Canadian supermarkets have been steering consumers towards more fresh produce products, especially when compared to their U.S. counterparts. The move is partly a reflection of Canadian consumers buying more fresh produce. But consuming fresh produce is also something that's more feasible in a country that has a larger middle class that can afford higher-priced fresh produce items.

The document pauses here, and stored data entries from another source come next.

Computed values

Compound; System; Theory; Average volume per atom [Å^3/atom]; experiment
CaF2-type CoSi2; ε_[111] = -2%, uniaxial; PBEsol; 12; unstrained CoSi2 (Fm-3m): volume = 12.87 Å³/atom (diffraction)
Simulation summary

| compound | symmetry | case | method | theoretical band gap [eV] |
|---|---|---|---|---|
| Zr3Si3Sb8 | P-6, No. 174 | - | GGA-PBEsol | 0.00 |
| marcasite-type NiSb2 | - | +1.2% biaxial strain parallel to (001) | GGA-PBEsol | 0.00 |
DFT results

CsLiCrO4 (F-43m) | AM05 (remark: doubtful) | reciprocal of the direction-averaged inverse hole effective mass 2.859 mₑ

In an article on the difference between American and Canadian supermarkets, the author makes a case for why America's bifurcated class landscape contributes to lower consumption of fresh produce in the United States. Evidence of the gap between the two nations is certainly available. Citing a 2010 report from Agriculture and Agri-Food Canada, the article notes that Canadians have added almost 11 percent more vegetables to their diets over the last two decades. The average Canadian also eats about 80 more pounds of vegetables than meat every year, while the average American eats about 37 more pounds of meat than vegetables.

Economics a factor
Snack sales in North America are on the rise, and part of the allure of the candy, chips and sugary drinks is their low cost. There are many factors that can explain why unhealthy snack items are more popular than fresh produce, but the cheap nature of snack calories is certainly a factor. This is especially true when a consumer is on a tight budget, and compared to Canadian consumers, it seems more American consumers are on a tight budget.

Habits play a part, too
Canadian eating habits can also explain the disparity between the supermarkets in Canada and the U.S. Retailers respond to what consumers want, so if Americans consume more fresh produce then supermarkets will provide more fresh produce options. It's not easy to discern the degree to which the economic situation of American shoppers shapes their habits, but it's clear those habits, when compared to Canadian shopping habits, skew less toward fresh produce.

Supermarkets often display unhealthy items, like candy bars, at the checkout aisle because people buy them. If fruits and vegetables can command impulse buys, then they will likely occupy at least some of that space. As the original article pointed out, “if there are requests for bushels of kale, perhaps you'll see that in the checkout aisle someday.”